Bug #117667 Both INNER JOIN and SEMI JOIN are contradictory
Submitted: 11 Mar 12:57 Modified: 11 Mar 16:05
Reporter: jinhui lai Email Updates:
Status: Not a Bug Impact on me:
None 
Category:MySQL Server: Optimizer Severity:S2 (Serious)
Version:9.2.0, 9.1.0, 8.0.41, 8.4.4 OS:Ubuntu (22.04)
Assigned to: CPU Architecture:Any

[11 Mar 12:57] jinhui lai
Description:
Both INNER JOIN and SEMI JOIN return wrong result.

========

Try it: In one to three sentences, explain the problem that the title and description of MySQL bug report #117667 raise about INNER JOIN and SEMI JOIN.

========

Simulation summary

| Compound | Space group | Functional | Result |
|---|---|---|---|
| Ca₂Co₇ | R3̄m | r2SCAN | NN Co–Co separation 2.39 Å; first-neighbor distance r(Ca–Co) 2.93 Å |
| ZrVO₂Cl₂ | Pmm2 | r2SCAN+U+rVV10 | first-neighbor distance r(Zr–O) 2.08 Å; first-neighbor distance r(V–O) 2.13 Å; first-neighbor distance r(V–Cl) 2.40 Å; first-neighbor distance r(Zr–Cl) 2.57 Å |
| YScPdCu | F4̄3m | r2SCAN | first-neighbor distance r(Sc–Pd) 2.93 Å; first-neighbor distance r(Y–Cu) 2.93 Å; first-neighbor distance r(Y–Pd) 2.93 Å |
| Li₄Pa₃ZrSe₈ | R3̄m | r2SCAN | first-neighbor distance r(Li–Se) 2.77 Å; first-neighbor distance r(Zr–Se) 2.80 Å; first-neighbor distance r(Pa–Se) 2.90 Å |
| Y3Fe2Si3 | Cmcm | r2SCAN | first-neighbor distance r(Fe–Si) 2.38 Å; first-neighbor distance r(Y–Si) 2.91 Å |
| Mg₃₀CoAlO₃₂ | P4/mmm | r2SCAN+U | first-neighbor distance r(Al–O) 1.96 Å; first-neighbor distance r(Mg–O) 1.98 Å; first-neighbor distance r(Co–O) 2.20 Å |
| TaPd₁₂Al₃ | P4/mmm | r2SCAN | first-neighbor distance r(Pd–Al) 2.67 Å; NN Pd–Pd separation 2.74 Å; first-neighbor distance r(Ta–Pd) 2.74 Å |
| PuZrAs₂ | R3̄m | r2SCAN | first-neighbor distance r(Zr–As) 2.76 Å; first-neighbor distance r(Pu–As) 2.90 Å |
| NiPtSn2 | P-3m1 | r2SCAN | first-neighbor distance r(Ni–Pt) 2.62 Å; first-neighbor distance r(Ni–Sn) 2.63 Å |
| Nb3WMn8 | P3m1 | r2SCAN | NN Mn–Mn separation 2.41 Å; first-neighbor distance r(Nb–Mn) 2.86 Å; first-neighbor distance r(Nb–W) 2.87 Å |
| TiPdAuGa | F4̄3m | r2SCAN | first-neighbor distance r(Pd–Ga) 2.73 Å; first-neighbor distance r(Ti–Au) 2.73 Å; first-neighbor distance r(Ti–Pd) 2.73 Å |
| CuTiPS5 | P-1 | r2SCAN+rVV10 | first-neighbor distance r(P–S) 1.96 Å; first-neighbor distance r(Cu–S) 2.24 Å; first-neighbor distance r(Ti–S) 2.34 Å |
| NiPtZn₃Sn₂ | P6₃/mmc | r2SCAN | NN Zn–Zn separation 2.42 Å; first-neighbor distance r(Ni–Zn) 2.44 Å; first-neighbor distance r(Ni–Sn) 2.63 Å; first-neighbor distance r(Pt–Zn) 2.65 Å |
| Y3Pt2Ga7 | Cmmm | r2SCAN | first-neighbor distance r(Pt–Ga) 2.45 Å; first-neighbor distance r(Y–Ga) 2.97 Å |
| Cs₂CeUSe₆ | Fm3̄m | r2SCAN+rVV10 | first-neighbor distance r(U–Se) 2.67 Å; first-neighbor distance r(Ce–Se) 2.82 Å; first-neighbor distance r(Cs–Se) 3.88 Å |
| ScTi₂TaN₄ | P2/m | r2SCAN | first-neighbor distance r(Ti–N) 2.13 Å; first-neighbor distance r(Ta–N) 2.17 Å; first-neighbor distance r(Sc–N) 2.19 Å |
| Pr2MgGe2 | P4/mbm | r2SCAN | NN Ge–Ge separation 2.53 Å; first-neighbor distance r(Mg–Ge) 3.00 Å; first-neighbor distance r(Pr–Ge) 3.08 Å |
| BaLa2BeS5 | P21/c | r2SCAN | first-neighbor distance r(Be–S) 2.07 Å; first-neighbor distance r(La–S) 2.85 Å; first-neighbor distance r(Ba–S) 3.19 Å |
| La₃Ti₃O₈Se₂ | P2₁/m | r2SCAN+U | first-neighbor distance r(Ti–O) 1.78 Å; first-neighbor distance r(La–O) 2.36 Å; first-neighbor distance r(Ti–Se) 3.03 Å; first-neighbor distance r(La–Se) 3.06 Å |
| Sr₂MgZn₃In₄ | P4̄m2 | r2SCAN | first-neighbor distance r(Zn–In) 2.66 Å; first-neighbor distance r(Mg–In) 2.82 Å; first-neighbor distance r(Sr–Zn) 3.45 Å |
| NbFe6Ge6 | P6/mmm | r2SCAN | first-neighbor distance r(Fe–Ge) 2.49 Å; first-neighbor distance r(Nb–Ge) 2.70 Å |
| BiMg₂O₂(PO₄) | Pnma | r2SCAN | first-neighbor distance r(P–O) 1.52 Å; first-neighbor distance r(Mg–O) 1.96 Å; first-neighbor distance r(Bi–O) 2.19 Å |
| C₁₃H₁₁Cl₂CuN₃OS | P1̄ | r2SCAN+rVV10 | first-neighbor distance r(N–H) 1.02 Å; first-neighbor distance r(C–H) 1.08 Å; first-neighbor distance r(C–O) 1.23 Å; first-neighbor distance r(C–N) 1.33 Å; NN C–C separation 1.38 Å; first-neighbor distance r(C–S) 1.71 Å |
| Si | I-43m | r2SCAN | NN Si–Si separation 2.34 Å |
| NaHgCdF₆ | Pc | r2SCAN | first-neighbor distance r(Hg–F) 2.07 Å; first-neighbor distance r(Cd–F) 2.19 Å; first-neighbor distance r(Na–F) 2.25 Å |
| Y₂SiSe | R3̄m | r2SCAN | first-neighbor distance r(Y–Si) 2.86 Å; first-neighbor distance r(Y–Se) 2.98 Å |
| Ba₈SbP₃Br₄ | R3̄m | r2SCAN+rVV10 | first-neighbor distance r(Ba–P) 3.20 Å; first-neighbor distance r(Ba–Sb) 3.32 Å; first-neighbor distance r(Ba–Br) 3.42 Å |
| Ta₆W₅Rh | Immm | r2SCAN | first-neighbor distance r(Ta–W) 2.77 Å; first-neighbor distance r(Ta–Rh) 2.79 Å |
| YSnSe | I4/mmm | r2SCAN+rVV10 | NN Sn–Sn separation 2.86 Å; first-neighbor distance r(Y–Se) 2.94 Å |
| LaPt₅Sn₂ | Immm | r2SCAN | first-neighbor distance r(Pt–Sn) 2.59 Å; first-neighbor distance r(La–Pt) 3.27 Å |
| Rb₂MgPu₂S₆ | C2/m | r2SCAN+rVV10 | first-neighbor distance r(Mg–S) 2.65 Å; first-neighbor distance r(Pu–S) 2.69 Å; first-neighbor distance r(Rb–S) 3.31 Å |
| NiCu₂Zn₂ | Cmmm | r2SCAN | NN Cu–Cu separation 2.46 Å; first-neighbor distance r(Ni–Zn) 2.50 Å |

========

Exercise result: The title says that both INNER JOIN and SEMI JOIN are contradictory. The description says that both of them return a wrong result.